I watched an interesting program on the Retail industry – specifically on innovations in Supermarkets – on the History Channel last week and found it to be fascinating. I think I missed the first part of the program and only managed to see the last 15-20 minutes of it but even that was so very exciting to watch.
There was talk about how supermarket owners once noticed customers struggling with their baskets when picking up items from the shelves after which someone invented the supermarket trolleys (the inspiration was a folding chair whose seat was replaced with a steel carrier). What surprised me was that it apparently took no less than 10 years for the trolley to then evolve into some of the versions we see today! Latter versions of the trolley had flexible backs in order to allow for another trolley to be rolled into it when being piled up. Then, they thought of double carriers, child carriers, trolley locks etc. With recent technological developments, some supermarkets are experimenting with electronic devices that fit into the trolleys and help customers a) locate the shelves that the products they want to buy are on b) scan their products on the fly and calculate their total purchase as they pick up their items thus saving a lot of time at the cash counter c) scan and even compare the stuff that they pick up with standard products etc
It is predicted that with the advancement of RFID technology, all the customer will have to do is walk out of the shop through a panel that automatically scans all the products in the bag and the customer’s credit card and deducts the amount owed by her! Wow! Imagine that!

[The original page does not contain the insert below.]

DFT results

According to B2GP-PLYP-D3(BJ)//ωB97X-D3(BJ), cleavage of the SiBrI–Br bond in gas-phase SiBr2I (remark: not checked against measurements) has a bond dissociation energy at 0 K of 2.26 eV. According to B2GP-PLYP-D3(BJ)//ωB97X-D3(BJ), the gas-phase dissociation SiCl3(OtBu) → SiCl3 + OtBu (remark: not checked against measurements) has a bond dissociation energy at 0 K of 5.13 eV. At the PBE0-D3(BJ)//ωB97X-D3(BJ) level, the gas-phase dissociation ZnMe(iPr) → Zn(iPr) + CH3 (remark: not checked against measurements) shows a bond dissociation energy at 0 K of 2.89 eV. According to ωB97M-V//ωB97X-D3(BJ), the gas-phase dissociation PH2(SiMe3) → PH2 + SiMe3 (remark: not checked against measurements) has a bond dissociation energy at 0 K of 3.29 eV. At the ωB97M-V//ωB97X-D3(BJ) level, cleavage of the HfCl3–F bond in gas-phase HfFCl3 (remark: not checked against measurements) shows a bond dissociation energy at 0 K of 6.85 eV. At the ωB97M-V//ωB97X-D3(BJ) level, cleavage of the NBr–O bond in gas-phase BrNO (remark: not checked against measurements) shows a bond dissociation energy at 0 K of 5.44 eV. At the B2GP-PLYP-D3(BJ)//ωB97X-D3(BJ) level, the gas-phase dissociation CH2FCl → CH2Cl + F (remark: not checked against measurements) shows a bond dissociation energy at 0 K of 4.59 eV. At the CCSD(T)//ωB97X-D3(BJ) level, the gas-phase dissociation AlH3(py) → AlH3 + pyridine (py: pyridine) (remark: not checked against measurements) shows a bond dissociation energy at 0 K of 1.28 eV. According to ωB97M-V//ωB97X-D3(BJ), the gas-phase dissociation SeCl(OiPr) → SeCl + OiPr (remark: not checked against measurements) has a bond dissociation energy at 0 K of 2.36 eV. At the ωB97M-V//ωB97X-D3(BJ) level, the gas-phase dissociation BMe2Br → BMe2 + Br (remark: not checked against measurements) shows a bond dissociation energy at 0 K of 4.56 eV. According to ωB97M-V//ωB97X-D3(BJ), Sn(NCO)4 → Sn(NCO)3 + NCO (gas phase) (remark: not checked against measurements) has a bond dissociation energy at 0 K of 3.57 eV. According to B2GP-PLYP-D3(BJ)//ωB97X-D3(BJ), the gas-phase dissociation TaFCl → TaF + Cl (remark: not checked against measurements; a ground state's spin is unsure; spin-contaminated) has a bond dissociation energy at 0 K of 5.05 eV.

One more aspect of supermarkets that the program covered was the design of the layout and the placement of products based on buyer psychology. (I’d earlier read about this in my marketing books.) Extremely intriguing stuff! Fresh fruits are placed right in front so they add to the colour of the place, the perishables that people are bound to purchase often are right at the back of the shop as that means people will have to walk through the aisles and may end up buying more than what they planned for (I don’t like such manipulation though), in-supermarket bakeries are encouraged as they lend aroma to the place and make people linger on while munching cakes and cookies etc.
Methinks every damn (routine) thing on earth can be made more exciting than it seems to be at first, provided we believe in and genuinely focus on improving the customer-experience and get the creative juices flowing! :-) Inspires me to ponder over improving some of the routine stuff I am involved in….
Note: Just realized that I'd made a whole bunch of mistakes in this post. Why was I in such a hurry to post it? Anyway, I've corrected all of them now. (Detects instead of deducts, later instead of latter....pshaw!)